* **Work to complete**
[a] Decide whether each of these statements agrees with the repository page on the VQualA 2025 DIQA Challenge, answering yes or no and quoting the deciding words exactly: (i) The default branch is called master. (ii) The project has been given a license. (iii) The approach makes use of fine-tuned multimodal vision-language models.
[b] According to the repository page on the VQualA 2025 DIQA Challenge, what does the abbreviation DIQA stand for?

* **Text under study**
^^^^

#  VQualA 2025 DIQA Challenge

**Repository Path**: qian-lan/vqual-a-2025-diqa-challenge

## Basic Information

- **Project Name**:  VQualA 2025 DIQA Challenge
- **Description**: No description available
- **Primary Language**: Unknown
- **License**: Not specified
- **Default Branch**: master
- **Homepage**: None
- **GVP Project**: No

## Statistics

- **Stars**: 0
- **Forks**: 0
- **Created**: 2025-07-21
- **Last Updated**: 2025-07-21

## Categories & Tags

**Categories**: Uncategorized

**Tags**: None

## README

# DIQA Challenge at VQualA 2025 - NJUST-KMG Team Solution

This repository contains the implementation of our solution for the Document Image Quality Assessment (DIQA) challenge at VQualA 2025. Our approach leverages fine-tuned multimodal vision-language models to assess the perceptual quality of enhanced document images.

^^^^

* **Information provided**
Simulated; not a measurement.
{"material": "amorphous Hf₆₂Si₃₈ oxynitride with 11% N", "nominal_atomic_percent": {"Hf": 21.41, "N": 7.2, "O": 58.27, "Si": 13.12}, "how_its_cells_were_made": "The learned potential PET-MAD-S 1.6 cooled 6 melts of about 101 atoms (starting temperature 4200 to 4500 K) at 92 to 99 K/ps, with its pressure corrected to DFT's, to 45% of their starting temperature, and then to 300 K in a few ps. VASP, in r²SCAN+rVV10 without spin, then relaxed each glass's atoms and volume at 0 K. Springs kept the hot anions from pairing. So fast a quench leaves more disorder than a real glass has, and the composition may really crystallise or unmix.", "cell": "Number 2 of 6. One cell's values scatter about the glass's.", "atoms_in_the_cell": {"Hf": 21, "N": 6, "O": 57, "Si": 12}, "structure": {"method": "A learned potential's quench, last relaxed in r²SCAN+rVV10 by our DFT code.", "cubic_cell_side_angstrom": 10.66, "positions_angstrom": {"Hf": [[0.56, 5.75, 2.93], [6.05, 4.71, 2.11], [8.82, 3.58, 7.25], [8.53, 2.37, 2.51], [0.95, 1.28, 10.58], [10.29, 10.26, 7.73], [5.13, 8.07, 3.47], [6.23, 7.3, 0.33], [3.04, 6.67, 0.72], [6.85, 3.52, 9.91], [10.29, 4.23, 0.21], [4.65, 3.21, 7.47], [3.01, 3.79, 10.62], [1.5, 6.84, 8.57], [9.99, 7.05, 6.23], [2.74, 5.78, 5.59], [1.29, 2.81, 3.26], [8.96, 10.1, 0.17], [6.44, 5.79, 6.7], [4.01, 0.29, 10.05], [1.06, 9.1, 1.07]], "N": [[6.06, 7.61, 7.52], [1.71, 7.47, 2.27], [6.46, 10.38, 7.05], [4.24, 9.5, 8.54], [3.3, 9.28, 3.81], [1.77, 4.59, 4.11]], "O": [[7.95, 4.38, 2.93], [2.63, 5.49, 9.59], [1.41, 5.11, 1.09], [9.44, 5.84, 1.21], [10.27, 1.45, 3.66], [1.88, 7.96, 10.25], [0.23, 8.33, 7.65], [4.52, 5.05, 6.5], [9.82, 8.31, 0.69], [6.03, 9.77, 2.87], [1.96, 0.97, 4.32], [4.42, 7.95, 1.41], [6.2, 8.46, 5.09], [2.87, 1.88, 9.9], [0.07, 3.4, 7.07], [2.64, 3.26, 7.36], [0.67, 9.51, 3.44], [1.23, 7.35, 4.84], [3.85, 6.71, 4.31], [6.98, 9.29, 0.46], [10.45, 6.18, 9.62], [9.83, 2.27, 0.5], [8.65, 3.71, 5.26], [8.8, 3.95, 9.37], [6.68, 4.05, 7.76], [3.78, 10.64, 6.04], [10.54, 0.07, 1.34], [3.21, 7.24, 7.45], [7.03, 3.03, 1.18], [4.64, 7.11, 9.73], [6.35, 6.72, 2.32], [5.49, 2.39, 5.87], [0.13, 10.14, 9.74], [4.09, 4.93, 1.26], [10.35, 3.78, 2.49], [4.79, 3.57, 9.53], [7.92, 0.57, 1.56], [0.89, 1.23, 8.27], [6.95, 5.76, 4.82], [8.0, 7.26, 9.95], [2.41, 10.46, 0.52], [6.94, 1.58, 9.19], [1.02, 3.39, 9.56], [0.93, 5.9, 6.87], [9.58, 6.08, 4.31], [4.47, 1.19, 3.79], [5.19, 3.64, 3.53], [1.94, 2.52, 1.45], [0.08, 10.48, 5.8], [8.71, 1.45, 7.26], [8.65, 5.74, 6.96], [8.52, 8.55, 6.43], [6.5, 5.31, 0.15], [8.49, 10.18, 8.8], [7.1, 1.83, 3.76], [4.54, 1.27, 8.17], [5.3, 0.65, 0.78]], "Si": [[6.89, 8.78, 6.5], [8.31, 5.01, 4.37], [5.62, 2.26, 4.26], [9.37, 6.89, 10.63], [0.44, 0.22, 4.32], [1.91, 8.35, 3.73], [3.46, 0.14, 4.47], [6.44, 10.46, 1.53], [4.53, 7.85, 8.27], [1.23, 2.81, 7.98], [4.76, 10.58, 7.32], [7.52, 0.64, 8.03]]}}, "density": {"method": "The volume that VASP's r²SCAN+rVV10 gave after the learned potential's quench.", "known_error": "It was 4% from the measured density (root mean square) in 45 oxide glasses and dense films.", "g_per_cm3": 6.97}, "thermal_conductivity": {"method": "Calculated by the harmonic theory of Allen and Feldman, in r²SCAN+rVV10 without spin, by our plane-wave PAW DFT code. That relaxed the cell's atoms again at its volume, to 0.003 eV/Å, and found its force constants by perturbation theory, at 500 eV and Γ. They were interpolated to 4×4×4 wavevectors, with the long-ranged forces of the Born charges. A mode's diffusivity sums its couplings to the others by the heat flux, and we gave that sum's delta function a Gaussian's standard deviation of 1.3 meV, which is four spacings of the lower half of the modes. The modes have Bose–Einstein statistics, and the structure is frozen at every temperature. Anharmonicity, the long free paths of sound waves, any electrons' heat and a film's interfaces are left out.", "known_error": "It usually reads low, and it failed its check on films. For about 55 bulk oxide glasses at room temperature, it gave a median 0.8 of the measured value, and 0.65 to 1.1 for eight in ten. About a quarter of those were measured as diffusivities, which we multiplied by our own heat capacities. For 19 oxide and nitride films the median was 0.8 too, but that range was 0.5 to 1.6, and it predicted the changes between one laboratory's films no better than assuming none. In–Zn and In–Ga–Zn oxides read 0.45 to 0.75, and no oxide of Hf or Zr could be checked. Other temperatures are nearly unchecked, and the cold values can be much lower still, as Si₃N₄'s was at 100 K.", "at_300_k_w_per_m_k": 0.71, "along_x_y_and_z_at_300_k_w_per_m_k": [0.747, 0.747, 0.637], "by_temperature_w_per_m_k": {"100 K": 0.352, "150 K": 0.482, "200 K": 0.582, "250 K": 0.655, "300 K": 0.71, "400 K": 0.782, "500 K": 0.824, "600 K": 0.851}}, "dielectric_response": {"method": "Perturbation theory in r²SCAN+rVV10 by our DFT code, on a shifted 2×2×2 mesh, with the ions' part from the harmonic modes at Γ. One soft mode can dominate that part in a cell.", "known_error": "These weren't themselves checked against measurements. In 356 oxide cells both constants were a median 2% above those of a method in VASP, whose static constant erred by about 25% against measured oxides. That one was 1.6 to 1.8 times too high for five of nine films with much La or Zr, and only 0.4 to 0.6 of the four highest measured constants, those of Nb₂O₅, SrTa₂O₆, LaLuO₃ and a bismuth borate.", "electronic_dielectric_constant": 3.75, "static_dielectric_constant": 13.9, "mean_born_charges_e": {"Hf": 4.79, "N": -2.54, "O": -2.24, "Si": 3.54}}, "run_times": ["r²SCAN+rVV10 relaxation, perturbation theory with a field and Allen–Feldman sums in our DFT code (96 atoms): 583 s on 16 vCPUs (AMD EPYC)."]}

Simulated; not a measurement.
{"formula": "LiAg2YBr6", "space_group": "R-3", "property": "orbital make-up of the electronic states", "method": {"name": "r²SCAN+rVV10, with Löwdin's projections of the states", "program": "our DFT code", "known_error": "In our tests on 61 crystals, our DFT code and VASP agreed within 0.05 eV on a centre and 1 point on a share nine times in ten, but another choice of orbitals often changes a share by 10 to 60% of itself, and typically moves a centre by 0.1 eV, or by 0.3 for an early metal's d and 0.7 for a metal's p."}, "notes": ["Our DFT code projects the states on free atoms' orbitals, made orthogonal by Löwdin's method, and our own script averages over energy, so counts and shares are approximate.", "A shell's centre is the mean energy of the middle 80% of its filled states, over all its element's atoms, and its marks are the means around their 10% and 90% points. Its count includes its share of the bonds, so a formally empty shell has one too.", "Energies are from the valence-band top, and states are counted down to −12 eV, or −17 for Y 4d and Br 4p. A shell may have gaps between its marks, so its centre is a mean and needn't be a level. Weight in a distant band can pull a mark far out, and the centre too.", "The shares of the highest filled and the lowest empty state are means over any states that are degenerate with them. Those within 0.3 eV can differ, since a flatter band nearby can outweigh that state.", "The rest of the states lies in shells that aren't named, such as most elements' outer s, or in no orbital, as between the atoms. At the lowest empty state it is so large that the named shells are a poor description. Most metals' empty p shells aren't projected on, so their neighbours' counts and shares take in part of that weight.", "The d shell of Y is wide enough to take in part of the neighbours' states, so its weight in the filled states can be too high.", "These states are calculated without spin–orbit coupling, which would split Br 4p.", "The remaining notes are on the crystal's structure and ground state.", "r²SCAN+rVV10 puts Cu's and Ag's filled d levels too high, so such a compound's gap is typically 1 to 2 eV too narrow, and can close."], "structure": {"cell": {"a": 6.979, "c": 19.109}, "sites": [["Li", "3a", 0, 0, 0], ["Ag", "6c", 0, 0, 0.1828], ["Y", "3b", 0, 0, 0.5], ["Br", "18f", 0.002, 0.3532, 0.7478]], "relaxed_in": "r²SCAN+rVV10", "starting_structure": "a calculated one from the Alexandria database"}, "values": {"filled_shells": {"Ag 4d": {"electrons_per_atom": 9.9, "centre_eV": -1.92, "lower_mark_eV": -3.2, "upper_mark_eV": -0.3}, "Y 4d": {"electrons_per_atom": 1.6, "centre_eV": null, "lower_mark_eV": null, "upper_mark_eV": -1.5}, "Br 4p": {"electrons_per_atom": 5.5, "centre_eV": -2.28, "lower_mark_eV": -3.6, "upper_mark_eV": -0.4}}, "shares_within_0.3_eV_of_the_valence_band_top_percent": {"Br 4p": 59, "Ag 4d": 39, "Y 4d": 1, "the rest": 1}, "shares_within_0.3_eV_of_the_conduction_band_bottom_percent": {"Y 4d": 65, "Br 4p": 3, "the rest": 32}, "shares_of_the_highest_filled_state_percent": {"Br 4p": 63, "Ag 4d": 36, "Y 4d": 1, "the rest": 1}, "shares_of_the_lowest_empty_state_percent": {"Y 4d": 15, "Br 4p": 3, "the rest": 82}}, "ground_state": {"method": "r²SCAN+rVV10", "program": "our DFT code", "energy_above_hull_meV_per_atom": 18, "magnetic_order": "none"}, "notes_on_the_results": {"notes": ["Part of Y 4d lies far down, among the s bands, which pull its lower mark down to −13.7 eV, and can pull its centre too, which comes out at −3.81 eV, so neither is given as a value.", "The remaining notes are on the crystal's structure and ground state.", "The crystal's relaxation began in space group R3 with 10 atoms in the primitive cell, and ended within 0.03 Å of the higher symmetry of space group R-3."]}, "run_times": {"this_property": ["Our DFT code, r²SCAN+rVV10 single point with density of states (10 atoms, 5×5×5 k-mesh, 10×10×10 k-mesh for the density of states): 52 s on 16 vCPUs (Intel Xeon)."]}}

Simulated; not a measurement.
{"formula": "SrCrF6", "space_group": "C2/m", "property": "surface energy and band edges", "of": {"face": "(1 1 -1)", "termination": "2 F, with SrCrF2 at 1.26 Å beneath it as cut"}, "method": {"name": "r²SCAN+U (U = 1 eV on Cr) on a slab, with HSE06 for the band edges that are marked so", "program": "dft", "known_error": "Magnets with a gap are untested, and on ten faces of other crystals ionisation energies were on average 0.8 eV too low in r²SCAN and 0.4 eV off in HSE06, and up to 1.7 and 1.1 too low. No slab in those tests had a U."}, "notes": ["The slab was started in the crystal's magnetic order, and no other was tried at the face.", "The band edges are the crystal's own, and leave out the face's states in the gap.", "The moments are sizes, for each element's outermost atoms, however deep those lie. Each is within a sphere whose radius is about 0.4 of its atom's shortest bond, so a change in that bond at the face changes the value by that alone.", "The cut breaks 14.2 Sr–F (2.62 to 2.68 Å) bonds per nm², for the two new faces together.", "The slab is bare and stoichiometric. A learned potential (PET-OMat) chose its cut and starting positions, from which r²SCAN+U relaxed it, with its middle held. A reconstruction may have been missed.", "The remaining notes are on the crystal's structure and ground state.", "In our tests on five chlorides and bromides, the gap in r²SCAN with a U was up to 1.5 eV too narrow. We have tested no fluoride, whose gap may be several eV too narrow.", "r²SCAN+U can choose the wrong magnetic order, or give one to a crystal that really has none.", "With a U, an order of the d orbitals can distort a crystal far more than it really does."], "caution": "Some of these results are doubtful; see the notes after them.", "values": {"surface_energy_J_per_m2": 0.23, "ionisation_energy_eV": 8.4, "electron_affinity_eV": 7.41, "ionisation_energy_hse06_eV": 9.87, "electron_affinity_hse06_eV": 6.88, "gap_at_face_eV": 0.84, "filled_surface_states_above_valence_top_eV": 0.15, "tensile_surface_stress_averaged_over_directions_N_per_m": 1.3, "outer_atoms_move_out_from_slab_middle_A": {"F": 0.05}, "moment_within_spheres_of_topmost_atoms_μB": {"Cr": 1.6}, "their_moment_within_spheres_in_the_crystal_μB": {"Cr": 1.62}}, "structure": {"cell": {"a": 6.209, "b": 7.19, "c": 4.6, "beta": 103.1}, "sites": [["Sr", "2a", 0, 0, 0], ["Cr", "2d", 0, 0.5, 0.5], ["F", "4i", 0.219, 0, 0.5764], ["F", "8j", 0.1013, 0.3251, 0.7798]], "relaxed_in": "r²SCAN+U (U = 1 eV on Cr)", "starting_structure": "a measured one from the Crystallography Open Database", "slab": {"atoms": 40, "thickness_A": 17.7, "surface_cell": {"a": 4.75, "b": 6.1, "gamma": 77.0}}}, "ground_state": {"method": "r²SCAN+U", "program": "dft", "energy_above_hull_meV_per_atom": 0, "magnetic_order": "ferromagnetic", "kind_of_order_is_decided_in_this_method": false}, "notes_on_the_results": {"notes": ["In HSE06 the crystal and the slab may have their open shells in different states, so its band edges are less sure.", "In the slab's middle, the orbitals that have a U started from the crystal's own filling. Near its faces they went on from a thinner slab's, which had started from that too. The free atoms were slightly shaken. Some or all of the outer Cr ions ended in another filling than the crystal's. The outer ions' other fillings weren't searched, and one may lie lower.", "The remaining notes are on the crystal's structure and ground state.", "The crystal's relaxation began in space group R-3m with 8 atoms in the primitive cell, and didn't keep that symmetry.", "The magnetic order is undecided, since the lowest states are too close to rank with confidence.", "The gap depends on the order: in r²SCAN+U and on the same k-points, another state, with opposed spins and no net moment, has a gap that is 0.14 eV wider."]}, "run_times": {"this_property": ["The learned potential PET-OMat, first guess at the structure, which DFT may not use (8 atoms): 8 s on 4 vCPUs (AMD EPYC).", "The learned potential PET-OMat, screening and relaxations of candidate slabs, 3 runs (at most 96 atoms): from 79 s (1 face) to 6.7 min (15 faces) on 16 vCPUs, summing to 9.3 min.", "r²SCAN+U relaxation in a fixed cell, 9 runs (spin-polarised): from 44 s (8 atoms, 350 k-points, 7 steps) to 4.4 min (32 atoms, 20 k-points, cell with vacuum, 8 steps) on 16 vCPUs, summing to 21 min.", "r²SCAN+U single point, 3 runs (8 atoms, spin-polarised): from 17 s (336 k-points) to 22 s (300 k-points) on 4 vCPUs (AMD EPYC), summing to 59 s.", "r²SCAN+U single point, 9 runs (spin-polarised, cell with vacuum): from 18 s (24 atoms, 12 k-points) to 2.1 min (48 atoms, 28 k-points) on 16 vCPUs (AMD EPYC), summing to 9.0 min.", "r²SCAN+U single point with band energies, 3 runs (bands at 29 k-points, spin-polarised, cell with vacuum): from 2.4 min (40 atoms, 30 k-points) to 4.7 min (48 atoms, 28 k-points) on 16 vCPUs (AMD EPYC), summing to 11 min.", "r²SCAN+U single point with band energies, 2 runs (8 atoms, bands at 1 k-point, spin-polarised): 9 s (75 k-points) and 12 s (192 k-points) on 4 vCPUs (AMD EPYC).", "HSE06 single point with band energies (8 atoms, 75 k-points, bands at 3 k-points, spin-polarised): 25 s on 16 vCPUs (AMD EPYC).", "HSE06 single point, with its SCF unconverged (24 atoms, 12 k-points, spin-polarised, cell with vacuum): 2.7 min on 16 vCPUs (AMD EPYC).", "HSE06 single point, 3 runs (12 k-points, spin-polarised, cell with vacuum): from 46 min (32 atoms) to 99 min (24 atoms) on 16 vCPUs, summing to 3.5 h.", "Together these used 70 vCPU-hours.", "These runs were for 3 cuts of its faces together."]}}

^^^^

* **Set of answers**
[a] (i) Yes: "**Default Branch**: master". (ii) No: "**License**: Not specified". (iii) Yes: "Our approach leverages fine-tuned multimodal vision-language models".

[b] Document Image Quality Assessment.